IT seems impossible to imagine a society, even such as ours, without intellectuals. They have existed from time immemorial, in every society, at different layers of the social strata interacting with, and frequently changing, the course of history, and of the future.

Intellectuals, in the past, have spoken, written, thought, proselytised and made different kinds of interventions in social processes. They are often considered to be the moral keepers of nations and societies, those who give direction, hope, those who explain and unravel issues which others fail to comprehend.

Intellectuals are a core component of society and are located at numerous steps of the social spectrum, many of them faceless, unknown. Allahrakha or Bala, sitting on their charpai near Mandi Bahauddin in the presence of locals explaining their notions of life and its meanings, are intellectuals, just as much as Shaukat Ali, sitting on the banks of a river with a group of friends under a moonlit sky discussing and explaining how the wheels of time move. But public intellectuals are those who require a public and a forum or public sphere.

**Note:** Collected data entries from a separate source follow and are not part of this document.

Simulation summary

1. Ag1 Cu1 Ni4 Sn2 (space group P4/mmm, No. 123): WC DOS within ~0.2 eV of EF 0.599 states/eV per atom
2. Mn2 Pd1 Zn1 (space group P4/mmm, No. 123), -1.2% biaxial strain in the (001) plane: PBE (remark: not the ground state) DOS within ~0.2 eV of EF 0.615 states/eV per atom, mean Fermi speed 4.198 10⁵ m/s, spin polarization around the Fermi energy -41.11 %, highest spin moment of any atom 3.635 μ_B, E(ε) − E(0) 0.766 meV/atom, mean in-plane stress (negative in compression) -0.648 GPa
3. Hf1 O6 Pb2 Ta1 (space group P4/mmm, No. 123), -0.5% biaxial strain in the (001) plane: PBE DOS within ~0.2 eV of EF 0.325 states/eV per atom
4. Heusler Ni2MgSn: PW91 DOS within ~0.2 eV of EF 0.486 states/eV per atom, mean Fermi speed 6.653 10⁵ m/s
5. Ga2PAs (space group R-3m): LDA DOS within ~0.2 eV of EF 0.460 states/eV per atom, mean Fermi speed 8.381 10⁵ m/s
6. Ba2 Mn1 Sb4 V1 (space group I-4m2, No. 119), -1.5% biaxial strain in the (001) plane: PBEsol (remark: not the ground state; doubtful) DOS within ~0.2 eV of EF 0.515 states/eV per atom, spin polarization around the Fermi energy -35.00 %, highest spin moment of any atom 3.504 μ_B, E(ε) − E(0) -43.52 meV/atom, mean in-plane stress (negative in compression) -0.358 GPa
7. Hf2Ni (space group I4/mcm): r²SCAN DOS within ~0.2 eV of EF 0.783 states/eV per atom, temperature of fusion (T_fus) 1419 K
8. Se1 Te1 V1 (space group P3m1, No. 156), on the lattice of NiTeSe: PBE+D3(BJ) DOS within ~0.2 eV of EF 0.850 states/eV per atom, mean Fermi speed 2.361 10⁵ m/s, spin polarization around the Fermi energy 70.83 %, highest spin moment of any atom 1.248 μ_B
9. IrCuAl4 (space group I422): PBE DOS within ~0.2 eV of EF 0.385 states/eV per atom, isotropically averaged Drude plasma energy 5.685 eV, Drude plasma frequency for light polarized in the basal plane 6.059 eV, bare c-axis plasma frequency ωp,c 4.851 eV, orientationally averaged ρλ figure of merit 11.28 10⁻¹⁶ Ω m², ρλ figure of merit for basal-plane transport 9.900 10⁻¹⁶ Ω m²
10. Ta1 W6 (space group I4/mmm, No. 139): rVV10 (remark: doubtful) DOS within ~0.2 eV of EF 0.353 states/eV per atom
11. Ni1 Pd1 Te4 (space group P2/m, No. 10), -1.5% biaxial strain in the (001) plane: vdW-DF-C09 DOS within ~0.2 eV of EF 0.492 states/eV per atom, E(ε) − E(0) 3.162 meV/atom, mean in-plane stress (negative in compression) -1.623 GPa
12. K (space group Im-3m), at 2 GPa: PBE DOS within ~0.2 eV of EF 0.681 states/eV per atom, mean Fermi speed 8.220 10⁵ m/s, isotropically averaged Drude plasma energy 4.618 eV, orientationally averaged ρλ figure of merit 18.37 10⁻¹⁶ Ω m² [experimental value: K (Im-3m) at ambient pressure: plasma energy = 3.84 eV (300 K, extrapolated from infrared, Drude fit from infrared)]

[r2SCAN meta-GGA] Rh6NbSc [P-6m2]: reflectance trough wavelength = 670 nm, dip reflectance = 58 %
[r2SCAN meta-GGA] GaZn3Ba2 [Fmmm]: reflectance trough wavelength = 460 nm, dip reflectance = 32 %
[r2SCAN meta-GGA] Ti3NbRh4 [Pmma]: reflectance trough wavelength = 480 nm, dip reflectance = 50 %
[r2SCAN meta-GGA] Ga2La4Ge5 [P2/m]: reflectance trough wavelength = 520 nm, dip reflectance = 47 %
[r2SCAN meta-GGA] Al2AuAgLa [I-4m2]: reflectance trough wavelength = 390 nm, dip reflectance = 27 %
[r2SCAN meta-GGA] NbZr5 [Cmmm]: reflectance trough wavelength = 540 nm, dip reflectance = 50 %
[r2SCAN meta-GGA] Pt4Ba2Ge3Sb [P-4m2]: reflectance trough wavelength = 660 nm, dip reflectance = 56 %
[r2SCAN meta-GGA] Au2CuGeSe4 [I-4]: reflectance trough wavelength = 570 nm, dip reflectance = 20 %
[r2SCAN meta-GGA] Sr2ZnBiN [P4/mmm]: reflectance trough wavelength = 570 nm, dip reflectance = 33 %
[r2SCAN meta-GGA] Cu4Ca2GeSi3 [P-4m2]: reflectance trough wavelength = 460 nm, dip reflectance = 33 %
[r2SCAN meta-GGA] Zr3PtAl3Si2 [P-62m]: reflectance trough wavelength = 460 nm, dip reflectance = 44 %
[r2SCAN+rVV10] Y8CAs3Te3 [R-3m]: reflectance trough wavelength = 680 nm, dip reflectance = 21 %
[r2SCAN meta-GGA] InCd3Ca4 [I4/mmm]: reflectance trough wavelength = 620 nm, dip reflectance = 45 %
[r2SCAN meta-GGA] Ti3CuC [Pm-3m]: reflectance trough wavelength = 450 nm, dip reflectance = 46 %
[r2SCAN+U+rVV10] CoK2Br2Cl4 [C2/m]: reflectance trough wavelength = 650 nm, dip reflectance = 5 %
[r2SCAN+rVV10] La5SrSe6 [C2/m]: reflectance trough wavelength = 420 nm, dip reflectance = 7 %
[r2SCAN+rVV10] Bi2Y2Cs2S [I4/mmm]: reflectance trough wavelength = 430 nm, dip reflectance = 29 %
[r2SCAN+rVV10] ZnSr2P [Amm2]: reflectance trough wavelength = 400 nm, dip reflectance = 30 %
[r2SCAN meta-GGA] SrIn6Ga2 [P4/mmm]: reflectance trough wavelength = 440 nm, dip reflectance = 76 %
[r2SCAN meta-GGA] Sn2ZnPdSr [P4/nmm]: reflectance trough wavelength = 560 nm, dip reflectance = 42 %
[r2SCAN+U] Ti2Ba2O5 [Pmmm]: reflectance trough wavelength = 620 nm, dip reflectance = 12 %
[r2SCAN meta-GGA] Sc5MgP6 [C2/m]: reflectance trough wavelength = 510 nm, dip reflectance = 34 %
[r2SCAN meta-GGA] ZnMg2Ca [Cmcm]: reflectance trough wavelength = 740 nm, dip reflectance = 69 %
[r2SCAN meta-GGA] Zn2PdLa3 [P4/mmm]: reflectance trough wavelength = 580 nm, dip reflectance = 55 %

In the West, at least, many of those who are considered public intellectuals and have thought and written about such issues are considered to be critics who offer ‘counter-discourses’ to their “merely professional routines creating social capital and cultural power”. Many of them, at least in the West, and especially those who are also academics, trace their lineage according to scholars, to “a tradition of rhetorical political inquiry, the domain of Socrates and Cicero, precursors to contemporary public forms and forums of democracy”.

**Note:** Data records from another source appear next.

Simulation summary

Ti at the Σ5 (001) twist grain boundary in fcc Rh, one solute atom per 0.72 nm² by RPBE (remark: only its sign in r2SCAN was checked against measurements) -> Rice-Wang strengthening energy per solute atom (positive = strengthening, negative = embrittling), solute in its most stable site on either fracture surface -0.18 eV
Ag substituting for Al at the Σ5 (310)[001] symmetric tilt grain boundary in NiAl with the CsCl structure, one segregated atom for every 0.78 nm² of boundary by r²SCAN (remark: not checked against measurements; the host has moments that may be an artifact) -> Rice-Wang strengthening energy per solute atom (positive = strengthening, negative = embrittling), solute in its most stable site on either fracture surface -0.47 eV, change in the Griffith work of interfacial separation due to the solute (most stable site on either fracture surface) -0.10 J/m^2, segregation energy at the free surface for the solute in its preferred site on either fracture surface, zero at a substitutional site in bulk NiAl (negative = segregates) -1.17 eV
Co impurity at the fcc-Cu Σ13(510)[001] STGB, one segregated atom for every 0.98 nm² of boundary by r²SCAN (remark: only its sign was checked against measurements) -> Rice-Wang strengthening energy per solute atom (positive = strengthening, negative = embrittling), solute in its most stable site on either fracture surface 0.14 eV, change in the Griffith work of interfacial separation due to the solute (most stable site on either fracture surface) 0.02 J/m^2
N at the coincidence interface of Rh(111) with N-terminated WC-type TaN(0001), interfacial solute density of one atom per 1.00 nm², 16:13 surface cells in coincidence at 13.9°, TaN side strained by 1.5% and 1.5% by RPBE (remark: the same calculation in r2SCAN missed its lab check; an idealized interface, with no sites tried inside the TaN; the fracture surfaces are metastable) -> solute-induced change in the work of separation per solute atom in the Rice-Wang model, solute on the TaN side after fracture (negative = embrittling) -0.50 eV
Si segregating to the (21-31) twin boundary of hexagonal close-packed Ru, one segregated atom for every 0.93 nm² of boundary by r²SCAN (remark: only its sign was checked against measurements; the host has moments that may be an artifact) -> Rice-Wang embrittlement energy per solute atom, signed negative for embrittlers and positive for cohesion enhancers, solute not redistributed after cleavage -0.14 eV, ΔW_sep per unit area, no solute redistribution after cleavage -0.02 J/m^2
Mg at the Σ5 (001) twist grain boundary in bcc Mo, one solute atom per 0.99 nm² by RPBE (remark: only its sign in r2SCAN was checked against measurements) -> Rice-Wang strengthening energy per solute atom (positive = strengthening, negative = embrittling), solute in its most stable site on either fracture surface -1.70 eV
Si-site C at the (011) twin boundary in NiSi (MnP structure type), one segregated atom for every 0.66 nm² of boundary by r²SCAN (remark: not checked against measurements) -> Rice-Wang strengthening energy per solute atom (positive = strengthening, negative = embrittling), solute in its most stable site on either fracture surface -0.71 eV, change in the Griffith work of interfacial separation due to the solute (most stable site on either fracture surface) -0.17 J/m^2, segregation energy at the free surface for the solute in its preferred site on either fracture surface, zero at a substitutional site in bulk NiSi (negative = segregates) -1.06 eV
tungsten substituted for silicon at the (112)[1-10] symmetrical tilt grain boundary in C11b-structured MoSi₂, one segregated atom for every 0.82 nm² of boundary by PBEsol (remark: not checked against measurements) -> Rice-Wang embrittlement energy per solute atom, signed negative for embrittlers and positive for cohesion enhancers, solute not redistributed after cleavage 0.26 eV
Ti at the coincidence interface of Cu(001) with TiN(001), one solute atom per 0.83 nm², matched at 13:9 surface cells, rotated by 33.7°, TiN strained by 1.5% and 1.5% by PBEsol (remark: the same calculation in r2SCAN missed its lab check; an idealized interface, with no sites tried inside the TiN) -> ΔW_sep per solute atom (Rice-Wang), solute on the Cu fracture surface, negative for embrittlement 1.36 eV
interstitial H at the Σ5 (210)[001] symmetric tilt grain boundary in fluorite NiSi2, one solute atom per 1.30 nm² by PBEsol (remark: not checked against measurements; the cut leaves faces that lie above the crystal's plain ones) -> Rice-Wang embrittlement energy per solute atom, signed negative for embrittlers and positive for cohesion enhancers, solute not redistributed after cleavage -0.37 eV
substitutional Cl on Si sites at the WSi₂(110)/TiN(111) interface (tetragonal WSi₂, Ti-terminated TiN), interfacial solute density of one atom per 0.71 nm², 4:9 surface cells in coincidence at 0.2°, TiN side strained by 1.2% and 0.4% by r²SCAN (remark: this method missed its lab check; an idealized interface, with no sites tried inside the TiN; the conductor would break within itself first) -> solute-induced change in the work of separation per solute atom in the Rice-Wang model, solute on the TiN side after fracture (negative = embrittling) -5.02 eV, change in Griffith work of interfacial separation due to the solute, per unit area, solute on the TiN free surface after cleavage -1.13 J/m^2
S on the Ti site at the (113) twin boundary in C54 TiSi₂, A = 0.72 nm² per solute, unit cell set with c > b > a by r²SCAN (remark: not checked against measurements; the fracture surfaces are metastable) -> Rice-Wang strengthening energy per solute atom (positive = strengthening, negative = embrittling), solute in its most stable site on either fracture surface -2.55 eV, change in the Griffith work of interfacial separation due to the solute (most stable site on either fracture surface) -0.57 J/m^2, segregation energy at the free surface for the solute in its preferred site on either fracture surface, zero at a substitutional site in bulk TiSi₂ (negative = segregates) -4.84 eV
substitutional Ni on the Al site at the Σ5 (210)[001] symmetric tilt grain boundary in L1₂-ordered Al₃Sc, one segregated atom for every 1.12 nm² of boundary by r²SCAN (remark: not checked against measurements) -> Rice-Wang strengthening energy per solute atom (positive = strengthening, negative = embrittling), solute in its most stable site on either fracture surface 1.09 eV, change in the Griffith work of interfacial separation due to the solute (most stable site on either fracture surface) 0.16 J/m^2, segregation energy at the free surface for the solute in its preferred site on either fracture surface, zero at a substitutional site in bulk Al₃Sc (negative = segregates) 0.13 eV
carbon at the coincidence-lattice interface between Mo(110) and bcc Ta(110), areal solute density 1/0.63 nm⁻², commensurate 9:8 surface cells, θ = 19.5°, ε(Ta) = 1.1%, 1.1% by PBEsol (remark: the same calculation in r2SCAN missed its lab check; an idealized interface, with no sites tried inside the Ta; an atom of the conductor has entered the other material) -> ΔW_sep per solute atom (Rice-Wang), solute on the Ta fracture surface, negative for embrittlement -1.38 eV
interstitial O at the coincidence interface of Al₃Sc(111) with N-terminated WC-type TaN(0001), interfacial solute density of one atom per 0.87 nm², 1:4 surface cells in coincidence at 0°, TaN side strained by -1.6% and -1.6% by RPBE (remark: the same calculation in r2SCAN missed its lab check; an idealized interface, with no sites tried inside the TaN; the fracture surfaces are metastable; the conductor would break within itself first) -> solute-induced change in the work of separation per solute atom in the Rice-Wang model, solute on the Al₃Sc side after fracture (negative = embrittling) -0.62 eV
Co at the Σ3 (111)[1-10] symmetric tilt grain boundary of bcc Nb, one segregated atom for every 0.76 nm² of boundary by RPBE (remark: only its sign in r2SCAN was checked against measurements; a lower structure of the clean boundary exists) -> Rice-Wang strengthening energy per solute atom (positive = strengthening, negative = embrittling), solute in its most stable site on either fracture surface 0.51 eV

As public intellectuals — as opposed to those who hold opinion in private or small circles — such individuals are called upon “to make public pronouncements on issues that ostensibly lie outside the purview of the academy”, as some academics have argued. Hence, they are public intellectuals, not simply lecturers and teachers. While there are scores of intellectuals who are formally outside the academy as well, one would argue that in the tradition of the modern West (and even East), at some time or the other, most have been located in academia, howsoever defined. Not so in Pakistan.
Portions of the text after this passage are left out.